Using the current matchmaking system to get an even 19x19 game can lead to a disappointing match, as I pointed out in an earlier post. I can be matched with an opponent with the same overall rank as me, but they may not be as good at 19x19 as they are at 9x9. This is especially true at the beginner level. In one case I was matched with an opponent who had never played 19x19 before.

Does everyone really want to “just win”? I often like to play games with an opponent who is slightly better than me, where I am more likely to lose than win.

Ptro · August 26, 2018, 11:45pm

In that specific case, I’m pretty sure that there isn’t a single matchmaking system that could take this situation in consideration. As you same said, your opponent hadn’t played any 19x19 games, so it would not have sufficient data data anyway.

You just ignored what I was referring to. I said that (as even you quote shows) if you show the expected outcome to a player then you are stimulating the player to only engage in matches where his win is expected by a good margin.

DVbS78rkR7NVe · August 26, 2018, 11:52pm

How is it different from current system? All players more or less know whether they’re expected to win or not. We all know that if you take on 5 ranks weaker player, you’re expected to win, if you play 3 ranks weaker, still a good chance to win, etc. Yet a lot of people like and do play even games or games against stronger opponents. On KGS you even can get marked for playing only stronger (while no one cares if you whoop some volunteering weaklings).

Edit: KGS mark explanation for OGS-only people KGS: The Tilde

Ptro · August 26, 2018, 11:55pm

Know more or less is very different from explicit showing the expected outcome of a match.

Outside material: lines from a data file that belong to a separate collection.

First-principles data

crystal	symmetry	theory	remark	highest-frequency Γ mode without LO–TO splitting [1/cm]	measured
Sn3S2Br2	C2/m	r2SCAN+rVV10	without LO-TO splitting	266	-
Bi2LuS4Cl	C2/m	r2SCAN+rVV10	without LO-TO splitting	316	-
Al2WO6	P-31m	DFT (r2SCAN)	without LO-TO splitting	879	-
TaFrB2O6	Pmn21	DFT (r2SCAN)	without LO-TO splitting	1525	-
K4Li3Be3BF16	P3	r2SCAN+rVV10	without LO-TO splitting	1135	-
LiNaSO4	I-4	DFT (r2SCAN)	without LO-TO splitting	1104	-
Sr6HgRe12O48	P422	DFT (r2SCAN)	without LO-TO splitting	1022	-
NaSi2BO6	P43212	DFT (r2SCAN)	without LO-TO splitting	1218	-
MgCaLiSiN3	C2/m	DFT (r2SCAN)	without LO-TO splitting	937	-
Mo2WRb2O10	P212121	DFT (r2SCAN)	without LO-TO splitting	996	-
InS	R-3m	DFT (r2SCAN)	without LO-TO splitting	264	InS (Pnnm): highest zone-centre phonon 317.6 cm⁻¹ (single crystal, 300 K, Raman scattering)
La2Te2S	Cmc21	r2SCAN+rVV10	without LO-TO splitting	258	-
[r2SCAN] AgLuSSe (space group C2/m, no. 12): heat of formation = -1.43 eV per atom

EDIT: Whoops, misunderstood your KGS example, removing it

DVbS78rkR7NVe · August 27, 2018, 12:11am

Here’s an idea. The problem at the moment is that we can’t compare different pools of players. How about making a big table comparing glicko ratings for each category (like https://senseis.xmp.net/?RankWorldwideComparison). Now we know that for example, 2000 at 19x19 is equal on average 1500 9x9 and is equal 2000 (~3k) overall, on average. So we slap 3k label at all of them. And now when some players have 1500 in 9x9, we show 3k, and it means that these players play on 9x9 like we would expect 3k overall play. While their overall rank maybe 7k, so they’re playing better than expected at 9x9.

Does that make sense for anyone?

opuss · August 27, 2018, 12:13am

Correct. The point I was making was that 19x19 and 9x9 ranks may differ, especially at the beginner level. In these cases using the 19x19 rank would lead to a better match than using the overall rank.

HHG · April 25, 2020, 1:23pm

Um, side note: your quote regarding Ptro didn’t show up as a quote; you used [quote="Ptro’], interchanging between the " and the ’ symbols.